Wednesday, December 19, 2007
This is in response to a 'special request for Amy Bouchard's Eggnog Coffee Cake recipe. It's good, as are all things Amy. For a video to accompany the recipe you can click here 'Coffee Cake'. I'm sure it's healthy or they wouldn't give out the recipe.(hehehehe) Happy munching!
Amy's EggNog Coffee Cake
1 ½ stick unsalted butter (room temperature)
1 ½ cups granulated sugar
4 large eggs
2 teaspoons vanilla extract
1 cup egg nog
2 ½ cups cake flour (not self-rising)
2 teaspoons nutmeg
1 teaspoon cinnamon
2 teaspoons baking powder
½ teaspoon baking soda
½ teaspoon salt
½ cup light brown sugar (packed)
½ cup all purpose flour
5 tablespoons cold unsalted butter
1 teaspoon cinnamon
2 teaspoons nutmeg
½ cup confectioners sugar
2 tablespoons hot water
Preheat the oven to 350 degrees
Cream the butter and sugar together for 2-3 minutes until light and fluffy. Slowly addd eggs, then vanilla and egg nog. In a separate bowl, add all the dry ingredients: cake flour, nutmeg, cinnamon, baking powder, baking soda, and salt (sift together).
Slowly add flour mixture to the batter on low speed until it is completely combined (set aside).
Mix streusel: mix brown sugar, flour, cinnamon, nutmeg and butter together in a separate bowl with your hands until it forms a crumble. You can mix in some walnuts if you wish.
In a greased and floured 10? tube pan, sprinkle ½ the streusel then pour ½ the batter. Add the rest of the streusel then the rest of the batter. Bake for 50-60 minutes until the toothpick comes out clean.
If you make individual small cakes in a muffin tin or pre-formed shapes, you will bake for 15-20 min depending on the size.
Let cool for 20-30 minutes.
Beat confectioners sugar and hot water together to make the glaze. Drizzle with a spoon over the cake.
Sunday, December 09, 2007
It is amazing the little things I missed most about Maine all the years I was away. Simple things such as red hot dogs, or Oxford relish, which became Cains, and is now made to the old relish specifications by a new third company, but marketed still as Cains. And, as you can see by the 'dog' ad above, I wasn't alone. They actually charge something like $80 for two packs of them shipped to you! A hot dog bun fairly unique to New England is another. Top sliced with flat sides begging to be buttered and grilled, that holds the dog firmly so it doesn't fall apart like some side cut buns. This same style of bun is also served steamed lightly in Maine, which results in a soft, warm, feels great in your mouth sensation. The buns, grilled or steamed, get relish and onions that are grilled, steamed, or even fine chopped and raw on bottom and mustard on top, making for an easily held and almost spill proof treat. Some add a light amount of celery salt as well.

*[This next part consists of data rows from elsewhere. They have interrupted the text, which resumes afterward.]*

Relaxed surfaces of Ta4N5 (I4/m)

Miller indices refer to the conventional cell with roughly a = 6.9 Å, c = 4.3 Å. A slab's termination, or an adsorbate's site, needn't be the most stable one. Unless it was free, the lattice is the bulk crystal's, which may come from another functional.

A (110) slab (15 N and 12 Ta atoms), relaxed in r2SCAN with the first 9 atoms held:
27
Lattice="4.2672 0 0 2.1336 4.8521 0 0 0 28.6228" pbc="T T F"
N 2.134 1.941 12.302
Ta 4.267 1.886 12.493
N 0 0 13.354
Ta 2.134 2.966 14.216
N 4.267 2.911 14.407
Ta 4.267 0.862 15.24
N 2.134 1.052 15.296
N 2.134 3.8 16.265
Ta 4.267 3.99 16.321
N 4.267 1.973 7.488
Ta 2.134 1.748 7.768
N 4.267 4.827 8.459
Ta 4.267 3.08 9.261
N 2.134 2.912 9.478
Ta 2.134 0.894 10.405
N 4.267 1.066 10.484
N 4.267 3.794 11.397
Ta 2.134 3.945 11.406
N 4.267 1.969 17.181
Ta 2.134 1.92 17.344
N 4.267 4.842 18.196
Ta 4.267 2.905 19.171
N 2.134 3.02 19.156
Ta 2.134 0.909 19.985
N 4.267 0.998 20.218
Ta 2.134 4.007 20.87
N 4.267 3.933 21.151

Relaxed point defects in TiLi2N2 (P-3m1)

Each is one defect in a periodic cell, named by the atoms that it adds and removes. Nearby atoms may have rearranged, and its site needn't be the most stable one. Unless it was free, the lattice is the bulk crystal's, which may come from another functional.

One N vacancy (Li48N47Ti24), relaxed in r2SCAN+D4:
119
Lattice="-9.171 -5.2949 0 9.171 -5.2949 0 0 0 10.6769" pbc="T T T"
Ti -3.111 -5.252 0
Ti 3.111 -5.252 0
Ti -1.539 -2.716 0
Ti 1.539 -2.716 0
Ti -4.521 -2.622 0
Ti 4.521 -2.622 0
Ti -6.16 -5.268 0.077
Ti 0 -5.348 0.077
Ti 6.16 -5.268 0.077
N -3.025 -8.823 1.148
N 3.025 -8.823 1.148
N -7.66 -6.151 1.148
N -1.514 -6.206 1.148
N 1.514 -6.206 1.148
N 7.66 -6.151 1.148
N -4.6 -6.169 1.16
N 4.6 -6.169 1.16
N -3.057 -3.53 1.156
N 0 -3.547 1.16
N 3.057 -3.53 1.156
Li -1.505 -9.694 2.009
Li 1.505 -9.694 2.009
Li -3.056 -7.061 1.989
Li 0 -7.087 2.009
Li 3.056 -7.061 1.989
Li -4.604 -4.396 2.014
Li -1.533 -4.437 2.014
Li 1.533 -4.437 2.014
Li 4.604 -4.396 2.014
Li -3.033 -1.757 2.014
Li 0 -1.763 1.989
Li 3.033 -1.757 2.014
Li -3.042 -8.815 3.379
Li 3.042 -8.815 3.379
Li -4.588 -6.176 3.364
Li -1.529 -6.195 3.379
Li 1.529 -6.195 3.379
Li 4.588 -6.176 3.364
Li -3.057 -3.53 3.374
Li 0 -3.533 3.364
Li 3.057 -3.53 3.374
Li -1.513 -0.875 3.379
Li 1.513 -0.875 3.379
Li 0 -8.825 3.509
N -3.062 -7.057 4.217
N 0 -7.055 4.222
N 3.062 -7.057 4.217
N -7.638 -4.415 4.222
N -4.588 -4.41 4.208
N -1.529 -4.416 4.208
N 1.529 -4.416 4.208
N 4.588 -4.41 4.208
N 7.638 -4.415 4.222
N -3.054 -1.764 4.208
N 0 -1.771 4.217
N 3.054 -1.764 4.208
Ti -4.593 -7.931 5.344
Ti 4.593 -7.931 5.344
Ti -6.127 -5.287 5.344
Ti -3.071 -5.295 5.344
Ti 0 -5.31 5.344
Ti 3.071 -5.295 5.344
Ti 6.127 -5.287 5.344
Ti -1.522 -2.66 5.344
Ti 1.522 -2.66 5.344
Ti -1.54 -7.936 5.387
Ti 1.54 -7.936 5.387
Ti 0 -0.014 5.387
N -3.053 -8.824 6.503
N 0 -8.825 6.507
N 3.053 -8.824 6.503
N -7.645 -6.175 6.503
N -4.585 -6.177 6.491
N -1.527 -6.181 6.503
N 1.527 -6.181 6.503
N 4.585 -6.177 6.491
N 7.645 -6.175 6.503
N -3.057 -3.53 6.487
N 0 -3.53 6.491
N 3.057 -3.53 6.487
Li -1.518 -9.701 7.343
Li 1.518 -9.701 7.343
Li -3.063 -7.056 7.338
Li 0 -7.072 7.343
Li 3.063 -7.056 7.338
Li -4.578 -4.415 7.311
Li -1.53 -4.404 7.311
Li 1.53 -4.404 7.311
Li 4.578 -4.415 7.311
Li -3.063 -1.771 7.311
Li 0 -1.772 7.338
Li 3.063 -1.771 7.311
Li 0 -8.825 8.746
Li -7.597 -6.188 8.682
Li -4.609 -6.164 8.7
Li 4.609 -6.164 8.7
Li 7.597 -6.188 8.682
Li -1.515 -6.132 8.682
Li 1.515 -6.132 8.682
Li -6.082 -3.564 8.682
Li 0 -3.557 8.7
Li 6.082 -3.564 8.682
Li -3.057 -3.53 8.671
Li 3.057 -3.53 8.671
N -3.056 -7.061 9.527
N 3.056 -7.061 9.527
N -4.561 -4.411 9.549
N -1.542 -4.392 9.549
N 1.542 -4.392 9.549
N 4.561 -4.411 9.549
N -3.068 -1.787 9.549
N 0 -1.764 9.527
N 3.068 -1.787 9.549
N -1.516 -9.7 9.578
N 1.516 -9.7 9.578
N 0 -7.074 9.578
Ti -1.655 -7.869 10.586
Ti 1.655 -7.869 10.586
Ti 0 -0.146 10.586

The most popular variety of hot dog in Maine is one made with a natural casing. The casing is colored red, and they're commonly referred to as 'red dogs'. Red hot dogs, also called "red snappers," get their red color from a natural food coloring in the form of FD&C reds that don't sound too natural to me, but I eat a ton of'em yearly and I'm still here, and old to boot. And why are they called red snappers? Because the casing has a firmness to it that makes the dog snap when you bite it. They're not to be confused with 'red hots', which is a spicy sausage also popular in places here. They're brighter red than the photos. You have to have red hot dogs when you are in Maine! It's part of the experience. Might even be a law here, although I've never met anyone who hasn't tried them and few who don't want more. They claim you should never order 'one' dog at a stand here as it'll mark you automatically as 'from away' and likely a tourist who'll just have to order a second time in a minute. It happens time after time at every 'dog stand' every summer.

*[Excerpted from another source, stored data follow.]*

Relaxed crystal structures

CaB2Se4 (Cccm), relaxed in r2SCAN+rVV10:
{"group": "Cccm", "cell": {"a": 5.498, "b": 10.247, "c": 10.277}, "sites": [["Ca", "4a", 0, 0, 0.25], ["B", "8l", 0.0005, 0.2549, 0], ["Se", "8k", 0.25, 0.25, 0.1508], ["Se", "8l", 0.7572, 0.0991, 0]]}

CaGa2Se4 (Cccm), relaxed in r2SCAN+rVV10:
{"group": "Cccm", "cell": {"a": 6.252, "b": 10.546, "c": 10.579}, "sites": [["Ca", "4a", 0, 0, 0.25], ["Ga", "8l", 0.0017, 0.2637, 0], ["Se", "8k", 0.25, 0.25, 0.1746], ["Se", "8l", 0.7701, 0.0764, 0]]}

Ga2SiSe4 (I222), relaxed in r2SCAN:
{"group": "I222", "cell": {"a": 7.816, "b": 7.869, "c": 6.118}, "sites": [["Ga", "2a", 0, 0, 0], ["Ga", "2d", 0, 0.5, 0], ["Si", "2b", 0.5, 0, 0], ["Se", "8k", 0.1622, 0.6604, 0.2656]]}

Sr2SiSe4 (P21/m), relaxed in r2SCAN:
{"group": "P2_1/m", "cell": {"a": 6.938, "b": 6.993, "c": 8.531, "beta": 107.97}, "sites": [["Sr", "2e", 0.224, 0.25, 0.553], ["Sr", "2e", 0.2642, 0.25, 0.0672], ["Si", "2e", 0.7767, 0.25, 0.6998], ["Se", "2e", 0.6055, 0.25, 0.4272], ["Se", "2e", 0.586, 0.25, 0.8739], ["Se", "4f", -0.0066, 0.5016, 0.7596]]}

Relaxed structures from a DFT study of the gas-phase silylation TiI4 + Si2H6 → Ti(SiH3)I3 + SiH3I

They can include metastable forms and fragments. Learned potentials proposed many of the starting structures.

A free molecule (3 H, 3 I, 1 Si and 1 Ti atoms, singlet), relaxed in ωB97X-D3(BJ):
8
pbc="F F F"
Ti -0.823 -0.787 -0.773
I -2.826 -0.389 0.67
I -0.488 0.599 -2.828
I 0.558 -2.842 -0.43
Si 0.673 0.643 0.632
H 0.72 0.1 2.014
H 0.145 2.031 0.662
H 2.041 0.645 0.053
Relaxed structures: Hg5S3Se2

Films of Hg5S3Se2 with (100) faces were cut to different thicknesses. Each has the bulk's composition, and bare surfaces. Indices refer to the conventional cell of the ordered crystal (C2). On the cubic axes of the simpler crystal in which S and Se aren't told apart, (100) is of the type {310}. The in-plane lattice was held at the bulk's, and all atoms relaxed.

Hg5S3Se2 (C2), relaxed in PBEsol:
{"group": "C2", "cell": {"a": 13.353, "b": 5.98, "c": 9.441, "beta": 134.94}, "sites": [["Hg", "2a", 0, 0.4229, 0], ["Hg", "4c", 0.0919, 0.8991, 0.7909], ["Hg", "4c", 0.1961, 0.3895, 0.5919], ["S", "2b", 0, 0.1486, 0.5], ["S", "4c", 0.1032, 0.65, 0.3054], ["Se", "4c", 0.1999, 0.1507, 0.1025]]}

The (100) surface of Hg5S3Se2 (C2), 4.7 Å film, relaxed in PBEsol:
10
Lattice="5.9804 0 0 0 9.4411 0 0 0 16.7781" pbc="T T F"
Se 1.69 3.451 6.311
S 5.04 6.478 7.146
Hg 3.574 3.014 7.785
Hg 0.739 7.935 7.863
Hg 0.881 4.716 8.389
S 2.448 9.436 8.389
Hg 0.739 1.496 8.915
Hg 3.574 6.417 8.993
S 5.04 2.953 9.632
Se 1.69 5.98 10.467

The (100) surface of Hg5S3Se2 (C2), 9.5 Å film, relaxed in PBEsol:
20
Lattice="5.9804 0 0 0 9.4411 0 0 0 21.5041" pbc="T T F"
Se 1.844 3.425 6.088
S 4.903 6.54 7.337
Hg 0.636 8.057 7.7
Hg 3.493 2.82 7.751
Hg 0.496 4.611 7.869
S 2.318 0.054 8.405
S 5.208 2.789 9.397
Hg 3.679 7.449 9.425
Se 2.012 5.532 10.132
Hg 0.828 0.779 10.314
Hg 3.818 3.926 11.19
Se 5.002 8.615 11.372
S 2.218 1.917 12.107
Hg 0.689 6.698 12.079
S 5.308 4.651 13.099
Hg 3.486 0.094 13.635
Hg 0.503 1.886 13.753
Hg 3.626 6.09 13.804
S 1.913 7.607 14.167
Se 4.834 1.28 15.416

The (100) surface of Hg5S3Se2 (C2), 14.2 Å film, relaxed in PBEsol:
30
Lattice="5.9804 0 0 0 9.4411 0 0 0 26.2302" pbc="T T F"
Se 1.824 3.337 6.126
S 4.923 6.586 7.291
Hg 0.639 8.109 7.728
Hg 3.499 2.798 7.789
Hg 0.53 4.686 7.819
S 2.335 0.068 8.483
S 5.214 2.896 9.435
Hg 3.645 7.383 9.395
Se 1.988 5.501 10.131
Hg 0.746 0.943 10.277
Hg 3.656 3.77 11.276
Se 5.109 8.519 11.263
Hg 0.65 6.535 12.149
S 2.098 1.943 12.194
S 5.106 4.711 13.115
Hg 3.414 9.431 13.115
S 2.098 7.478 14.036
Hg 0.65 2.886 14.081
Se 5.109 0.902 14.967
Hg 3.656 5.651 14.955
Hg 0.746 8.478 15.953
Se 1.988 3.92 16.1
Hg 3.645 2.038 16.835
S 5.214 6.525 16.795
S 2.335 9.354 17.748
Hg 0.53 4.735 18.412
Hg 3.499 6.623 18.441
Hg 0.639 1.312 18.502
S 4.923 2.835 18.939
Se 1.824 6.085 20.104

The (100) surface of Hg5S3Se2 (C2), 18.9 Å film, relaxed in PBEsol:
40
Lattice="5.9804 0 0 0 9.4411 0 0 0 30.9563" pbc="T T F"
Se 1.822 3.309 6.149
S 4.908 6.571 7.301
Hg 0.639 8.083 7.716
Hg 3.493 2.796 7.828
Hg 0.503 4.669 7.808
S 2.338 0.045 8.455
Hg 3.641 7.384 9.422
S 5.207 2.903 9.471
Se 1.986 5.495 10.131
Hg 0.739 0.928 10.232
Hg 3.653 3.806 11.329
Se 5.12 8.518 11.272
S 2.097 1.925 12.153
Hg 0.67 6.531 12.154
Hg 3.446 0.028 13.134
S 5.1 4.748 13.16
Hg 0.578 2.828 13.982
S 2.116 7.499 14.035
Se 5.086 0.901 15.021
Hg 3.67 5.736 15.039
Se 2.096 3.795 15.935
Hg 0.68 8.401 15.917
S 5.106 6.638 16.921
Hg 3.568 1.868 16.974
Hg 0.456 4.668 17.823
S 2.11 9.389 17.796
S 5.088 2.771 18.804
Hg 3.66 7.606 18.802
Hg 0.662 0.89 19.628
Se 2.13 5.619 19.685
Hg 3.73 3.768 20.724
Se 4.977 8.642 20.826
S 2.217 1.793 21.485
Hg 0.651 6.753 21.534
S 5.329 4.651 22.501
Hg 3.493 0.027 23.148
Hg 0.503 1.9 23.129
Hg 3.629 6.054 23.24
S 1.918 7.566 23.655
Se 4.812 1.387 24.807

Although many purists, myself not among them, will swear that unless the dogs are steamed they're not properly prepared. I myself like them either steamed or with a nice grill mark adorning two opposite sides. They should NEVER be cooked until they split open and it's sacrilege to boil or 'nuke' a 'snap dog'. Ketchup is pretty much sure to get you amazed looks accompanied by rolling eyes and shaking heads. They're actually a bit closer to an old-fashioned hot dog in that they have a consistency closer to a sausage than to the mass-produced cereal and chicken bit filled dogs available anywhere. Having 'red dogs' in your refrigerator is better than having money in the bank and clean socks in the drawer. You get to decide whether to share them, or keep them secret and just sneak down in the middle of the night to steam one up, load it with your favorite 'gahnishes', and savor every crispy-skinned bite. This, if you're from Maine, will revive memories of years past and GREAT lunches of two Jordan's red dye hot-dogs, a bag of Humpty Dumpty potato chips, and a can of Moxie soda with a whoopie pie for desert. It doesn't get much better than that!
Until next we meet, happy snacking and take care. Thanks for letting me share my mixed up recollections with you.